Tuesday, January 18, 2022

Problems replication traditional mortality salience effect on national patriotism, democratic values, processing speed, psychophysiological responses, ingroup identification, and pro-sociality; effect of death reminders is less robust than assumed

Mortality salience effects fail to replicate in traditional and novel measures. Bjørn Sætrevik, Hallgeir Sjåstad. Meta-Psychology, Vol 6, Jan 17 2022. https://orcid.org/0000-0002-8730-1038

Abstract: Mortality salience (MS) effects, where death reminders lead to ingroup-bias and defensive protection of one’s world-view, have been claimed to be a fundamental human motivator. MS phenomena have ostensibly been identified in several hundred studies within the “terror management theory” framework, but transparent and high-powered replications are lacking. Experiment 1 (N = 101 Norwegian lab participants) aimed to replicate the traditional MSeffect on national patriotism, with additional novel measures of democratic values and pro-sociality.
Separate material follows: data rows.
ML-r2SCAN+rVV10 gives Ge2 S10 Sb3 Sc3 Se1 (P-1, triclinic) a distance to the next valence band of 0.161 eV.

ML-r²SCAN predicts that Sc4Zn (R-3m) has an interband ε2 (5 eV) of 4.64.

ML-r²SCAN predicts that TaNbPMn (F-43m) has an interband ε2 (1.5 eV) of 30.7.

ML-r2SCAN+rVV10 predicts that SnS (tin(II) sulfide) (Pmn2_1, orthorhombic) has a vibrational free energy (100 K) of 20.4 meV/atom.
| Compound | Symmetry | Method | Shear modulus [GPa] |
|---|---|---|---|
| tetragonal Cr4 Si7 | I4/mmm | ML-DFT (r2SCAN) | 181 |
| monoclinic K1 Nb1 Se14 W6 | P2 | ML-r2SCAN+rVV10 | 22.2 |
| rhombohedral Fe9 Th1 Ti2 | R$\bar{3}$m | ML-DFT (r2SCAN) | 76 |
| MnAu4Mg3 | I4/mmm | ML-DFT (r2SCAN) | 32.3 |
| trigonal As2 Cu1 Sm1 Zn1 | P3m1 | ML-r2SCAN+U | 36.2 |
| monoclinic magnesium metavanadate | C2/m | ML-r2SCAN+D4 | 45.5 |
| orthorhombic Co2 Ga1 La6 | Immm | ML-DFT (r2SCAN) | 15.2 |
| Cu19Si3P3S16 | P-1 | ML-DFT (r2SCAN) | 31.8 |
| tetragonal Cu2 Ge4 Mg1 Ti1 | P4mm | ML-DFT (r2SCAN) | 49.0 |
| hexagonal Ca3 In3 Ir2 Os1 | P$\bar{6}$2m | ML-DFT (r2SCAN) | 34.1 |
| tetragonal Si10 Ta1 V2 W2 | I4/mmm | ML-DFT (r2SCAN) | 181 |
| monoclinic Rb2 Se5 | C2/m | ML-r2SCAN+rVV10 | 9.7 |
| orthorhombic Al2 Ca3 Cu9 | Immm | ML-r2SCAN+rVV10 | 34.5 |
| Li3FeV4O12 | C2 | ML-r2SCAN+U | 35.6 |
| monoclinic Bi4 Hf2 O14 S4 Zr11 | Cm | ML-DFT (r2SCAN) | 55 |
| trigonal Co1 Fe1 Sn1 | P$\bar{3}$m1 | ML-DFT (r2SCAN) | 48.5 |
| rhombohedral Mn1 Ru1 S3 | R$\bar{3}$c | ML-DFT (PBEsol) | 68 |
| trigonal C1 Sc1 Se1 Y1 | P$\bar{3}$m1 | ML-DFT (r2SCAN) | 79 |
| orthorhombic Cu3 Fe3 O12 Ti4 | Aea2 | ML-r2SCAN+U | 51 |
| triclinic Al15 B2 Ga5 | P1 | ML-DFT (PBEsol) | 31.7 |
| rhombohedral Ba1 La1 Li1 Mo1 O6 | R3 | ML-DFT (r2SCAN) | 42.7 |
| trigonal Fe4 Ge6 Pt2 Tc3 Zr1 | P3m1 | ML-DFT (r2SCAN) | 63 |
| trigonal Br2 Hf1 Mg1 Te2 | P$\bar{3}$m1 | ML-DFT (r2SCAN) | 10.6 |
| LaSn4Si2 | I4/mmm | ML-DFT (PBEsol) | 22.9 |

Formula	Space group	Theory	Remark	Result
PtGe2/ZnS(110) Schottky junction	-	ML-r2SCAN with HSE06 band edges	this method failed a lab check	electron barrier height 1.67 eV
rhombohedral As5 Ga5 P2 Sc4 Tm4	R3, #146	ML-r²SCAN	4f levels left out	predicted electronic band gap 0.00 eV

Properties predicted by machine learning

Calculations on the (210) surface of Ag2S (Pnma) with ML-r²SCAN+rVV10 yield an ionization energy of 5.5 eV.

Calculations on the Si$_{0.25}$Ge$_{0.75}$–Si$_{0.875}$Sn$_{0.125}$ heterointerface (substrate: Si$_{0.5}$Ge$_{0.5}$(110)) with ML-HSE06+SOC (remark: this method failed a lab check) yield an electron barrier from the first layer into the second of -0.3 eV.

With ML-r²SCAN, we obtain for the (01-12) surface of Hf4Sc9N7 (R-3) a work function of 3.0 eV.

With ML-HSE06+SOC, we obtain for Hg0.4375Cd0.1875Mg0.375Te/Zn0.375Mg0.625Te on MgTe(110) (remark: this method failed a lab check) a hole barrier from the first layer into the second of 0.4 eV.

With ML-r²SCAN with HSE06 band edges, we obtain for the 3C-SiC(110)–Tb interface (remark: this method failed a lab check; 4f levels left out) an electron barrier of 0.7 eV.

With an ML model of a learned potential, we obtain for SiMgO$_{x}$ glass (Si:Mg = 83:17) a density of 2.3 g/cm³.

Calculations on the (111) surface of Ca3TlN (Pm-3m) with ML-r²SCAN yield a work function of 3.4 eV.

Calculations on La4Cu4O4SeS3 (P4mm) with ML-r²SCAN yield an electron effective mass of 0.6 electron masses.

With ML-r²SCAN, we obtain for a (1$\bar{1}$0) slab of triclinic sodium vanadium trioxide (NaVO$_{3}$) (P$\bar{1}$, No. 2) an ionization energy of 7.0 eV.

Calculations on the GaP–In$_{0.125}$Al$_{0.75}$Ga$_{0.125}$P$_{0.8125}$Sb$_{0.1875}$ heterointerface (substrate: Ge(110)) with ML-HSE06+SOC (remark: this method failed a lab check) yield an electron barrier from the first layer into the second of -0.1 eV.

With ML-r²SCAN, we obtain for GeSb2Se4 (R3m) an electronic permittivity by r2SCAN of 26.

With ML-r²SCAN+D3, we obtain for Ge–As–Te glass (51 at.% Ge, 15 at.% As and 34 at.% Te) (remark: a learned potential made the glass) a formation energy of 0.1 eV/atom.

With ML-r²SCAN+rVV10 with HSE06 band edges, we obtain for the PtS$_{2}$ monolayer/AuAl$_{2}$(111) interface (remark: this method failed a lab check) an electron barrier of 1.0 eV.

Calculations on the 3C-SiC(110)–YGa$_{6}$ interface with ML-r²SCAN yield an interface energy of 1.7 J/m².

Calculations on hexagonal PtLuP (P$\bar{6}$m2, No. 187) with ML-r²SCAN yield a phonon-limited resistivity at 300 K of 27 μΩ cm.

Calculations on monoclinic Sn$_{4}$Cd$_{3}$Mg$_{9}$S$_{16}$ (Cm, No. 8) with ML-HSE06+D3 yield an estimated band gap of 1.9 eV.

Approximate values from a learned model for possibly hypothetical materials (not simulated directly)

Within ML-r2SCAN with HSE06 band edges, substitutional N on the O site (N_O) in stannic oxide (SnO2) [P4_2/mnm] (at the chemical potential limit most favorable to the defect) (remark: further charges may be stable) is found to have a formation energy with Fermi level in mid gap of 2.78 eV.
Within an ML model of the study of a defect (r2SCAN+rVV10, against HSE06's band edges, with one trapped carrier's self-interaction removed), substitutional Ni on the Se site (Ni_Se) in In2TeSe4 [I4/m] (remark: further charges may be stable) is found to have a defect's formation energy in mid-gap, under the growth that favours it of 2.18 eV.
A Cs interstitial defect (Cs_i) in barium orthogermanate (Ba2GeO4) [P2_1/c] (at the chemical potential limit most favorable to the defect) was studied in ML-r2SCAN with HSE06 band edges (remark: further charges may be stable), where its formation energy with Fermi level in mid gap equals 2.72 eV.
Ni on Bi's site in SrBi2Ta2O9 [Cmc21] was studied in an ML model of the study of a defect (r2SCAN, against HSE06's band edges) (remark: further charges may be stable), where its defect's formation energy in mid-gap, under the growth that favours it equals 1.63 eV.
Substitutional Y on the Cu site (Y_Cu) in Cu2BeSiSe4 [I-42m] (at the chemical potential limit most favorable to the defect) was studied in ML-r2SCAN with HSE06 band edges (remark: further charges may be stable), where its formation energy with Fermi level in mid gap equals 3.60 eV.
Within ML-r2SCAN with HSE06 band edges, a vacancy on the K sublattice (V_K) in KSc(CO3)2 [C2/m] (at the chemical potential limit most favorable to the defect) (remark: further charges may be stable) is found to have a formation energy with Fermi level in mid gap of 0.02 eV.
Substitutional Cd on the In site (Cd_In) in ordered In0.5Al0.5N [Pmc2_1] was studied in an ML model of the study of a defect (r2SCAN, against HSE06's band edges) (remark: further charges may be stable), where its defect's formation energy in mid-gap, under the growth that favours it equals 1.68 eV.
Within an ML model of the study of a defect (r2SCAN, against HSE06's band edges), a Sn interstitial defect (Sn_i) in bismuth oxytelluride (Bi2O2Te) [I4/mmm] (remark: further charges may be stable) is found to have a defect's formation energy in mid-gap, under the growth that favours it of 3.48 eV.
Within ML-r2SCAN+rVV10 with HSE06 band edges, substitutional Se on the As site (Se_As) in silicon arsenide (SiAs) [C2/m] (at the chemical potential limit most favorable to the defect) (remark: further charges may be stable) is found to have a formation energy with Fermi level in mid gap of 0.94 eV.
Within ML-r2SCAN+rVV10 with HSE06 band edges, substitutional Si on the Ga site (Si_Ga) in CuGa2AsTe2 [I-4m2] (at the chemical potential limit most favorable to the defect) (remark: further charges may be stable) is found to have a formation energy with Fermi level in mid gap of 0.80 eV.
A vacancy on the Ba sublattice (V_Ba) in Ba2ZrSbO6 [R3] (at the chemical potential limit most favorable to the defect) was studied in ML-r2SCAN with HSE06 band edges (remark: further charges may be stable), where its formation energy with Fermi level in mid gap equals -0.64 eV.
Within ML-r2SCAN+rVV10 with HSE06 band edges, B on Se's site in BaInAlSe4 [P4/nbm] (in the growth that favours it most) (remark: further charges may be stable) is found to have a formation energy with Fermi level in mid gap of 3.92 eV.
Within ML-r2SCAN with HSE06 band edges, Co on Zn's site in ZnGeAs2 [I-42d] (in the growth that favours it most) (remark: further charges may be stable) is found to have a formation energy with Fermi level in mid gap of 0.86 eV.
Within an ML model of the study of a defect (r2SCAN, against HSE06's band edges, with one trapped carrier's self-interaction removed), a H interstitial defect (H_i) in Mg15SnTe16 [I-43m] (remark: further charges may be stable) is found to have a defect's formation energy in mid-gap, under the growth that favours it of 1.14 eV.
Within ML-r2SCAN with HSE06 band edges, substitutional Sb on the Pu site (Sb_Pu) in CsPuTe2 [R-3m] (at the chemical potential limit most favorable to the defect) (remark: further charges may be stable) is found to have a formation energy with Fermi level in mid gap of 0.89 eV.
Within ML-r2SCAN+rVV10 with HSE06 band edges, substitutional Ge on the As site (Ge_As) in ordered Ca3SbAs0.5P0.5 [P2_1/c] (at the chemical potential limit most favorable to the defect) (remark: further charges may be stable) is found to have a formation energy with Fermi level in mid gap of 1.13 eV.
Interstitial B in Tl3SbSe3 [R3m] (in the growth that favours it most) was studied in ML-r2SCAN+rVV10 with HSE06 band edges (remark: further charges may be stable), where its formation energy with Fermi level in mid gap equals 2.22 eV.
Substitutional Cl on the O site (Cl_O) in RbDyO2 [R-3m] (at the chemical potential limit most favorable to the defect) was studied in ML-r2SCAN with HSE06 band edges (remark: further charges may be stable), where its formation energy with Fermi level in mid gap equals 1.87 eV.
Within ML-r2SCAN+rVV10 with HSE06 band edges, substitutional Nb on the W site (Nb_W) in tungsten diselenide (WSe2) [P6_3/mmc] (at the chemical potential limit most favorable to the defect) (remark: further charges may be stable) is found to have a formation energy with Fermi level in mid gap of -0.42 eV.
Within ML-r2SCAN with HSE06 band edges, Al on V's site in BaSr2V2O8 [R-3m] (in the growth that favours it most) (remark: further charges may be stable) is found to have a formation energy with Fermi level in mid gap of 0.83 eV.
A H interstitial defect (H_i) in ZnSn2O5 [Cmcm] (at the chemical potential limit most favorable to the defect) was studied in ML-r2SCAN with HSE06 band edges (remark: further charges may be stable), where its formation energy with Fermi level in mid gap equals -0.61 eV.
A vacancy on the In sublattice (V_In) in ZrIn21Ga7Se45 [Fdd2] (at the chemical potential limit most favorable to the defect) was studied in ML-r2SCAN+rVV10 with HSE06 band edges (remark: further charges may be stable), where its formation energy with Fermi level in mid gap equals 1.53 eV.
Within ML-r2SCAN with HSE06 band edges, substitutional S on the O site (S_O) in lutetium pyrosilicate (Lu2Si2O7) [C2/m] (at the chemical potential limit most favorable to the defect) (remark: further charges may be stable) is found to have a formation energy with Fermi level in mid gap of 1.43 eV.
Within ML-r2SCAN+rVV10 with HSE06 band edges, substitutional Cl on the S site (Cl_S) in Hf2TiS6 [C2/m] (at the chemical potential limit most favorable to the defect) (remark: further charges may be stable) is found to have a formation energy with Fermi level in mid gap of -0.29 eV.
Substitutional Li on the Be site (Li_Be) in MgBe2S3 [Cc] (at the chemical potential limit most favorable to the defect) was studied in ML-r2SCAN with HSE06 band edges (remark: further charges may be stable), where its formation energy with Fermi level in mid gap equals 0.06 eV.
Bi on S's site in Cu2ZnGeSe2S2 [Pmn21] (in the growth that favours it most) was studied in ML-r2SCAN with HSE06 band edges (remark: further charges may be stable), where its formation energy with Fermi level in mid gap equals 2.10 eV.
Within ML-r2SCAN with HSE06 band edges, interstitial Sr (Sr_i) in ordered Ba0.5Sr0.5Lu2S4 [R3] (at the chemical potential limit most favorable to the defect) (remark: further charges may be stable) is found to have a formation energy with Fermi level in mid gap of 0.70 eV.
A Ni interstitial defect (Ni_i) in ordered CdGeAs0.5P1.5 [C2] was studied in an ML model of the study of a defect (r2SCAN, against HSE06's band edges) (remark: further charges may be stable), where its defect's formation energy in mid-gap, under the growth that favours it equals 1.81 eV.
A vacancy on the Pt sublattice (V_Pt) in BaZnPtTe3 [P2_1/m] (at the chemical potential limit most favorable to the defect) was studied in ML-r2SCAN with HSE06 band edges (remark: further charges may be stable), where its formation energy with Fermi level in mid gap equals 0.88 eV.
Substitutional Ta on the Mo site (Ta_Mo) in molybdenum(VI) oxide (MoO3) [Pna2_1] (at the chemical potential limit most favorable to the defect) was studied in ML-r2SCAN with HSE06 band edges (remark: further charges may be stable), where its formation energy with Fermi level in mid gap equals 1.49 eV.
Within ML-r2SCAN with HSE06 band edges, Mn on Al's site in Sr6Y2Al4O15 [C2] (in the growth that favours it most) (remark: further charges may be stable) is found to have a formation energy with Fermi level in mid gap of 0.75 eV.
Within ML-r2SCAN with HSE06 band edges, a vacancy on the Mn sublattice (V_Mn) in MgMn2As2 [P-3m1] (at the chemical potential limit most favorable to the defect) (remark: further charges may be stable) is found to have a formation energy with Fermi level in mid gap of 0.15 eV.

{"formula": "junction between AlAs1−xPx (x = 0.375) and In0.25Al0.6875Ga0.0625As, strained to InP (001)", "xc": "ML-HSE06 + SOC", "remark": "this method failed a lab check", "electron barrier from the first layer into the second [eV]": 0.35}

Experiment2 (N = 784 US online participants) aimed to replicate the MS effect on national patriotism in a larger sample, with ingroup identification and pro-sociality as additional outcome measures. The results showed that neither experiment replicated the traditional MS effect on national patriotism. The experiments also failed to support conceptual replications and underlying mechanisms on democratic values, processing speed, psychophysiological responses, ingroup identification, and pro-sociality. This indicates that the effect of death reminders is less robust and generalizable than previously assumed.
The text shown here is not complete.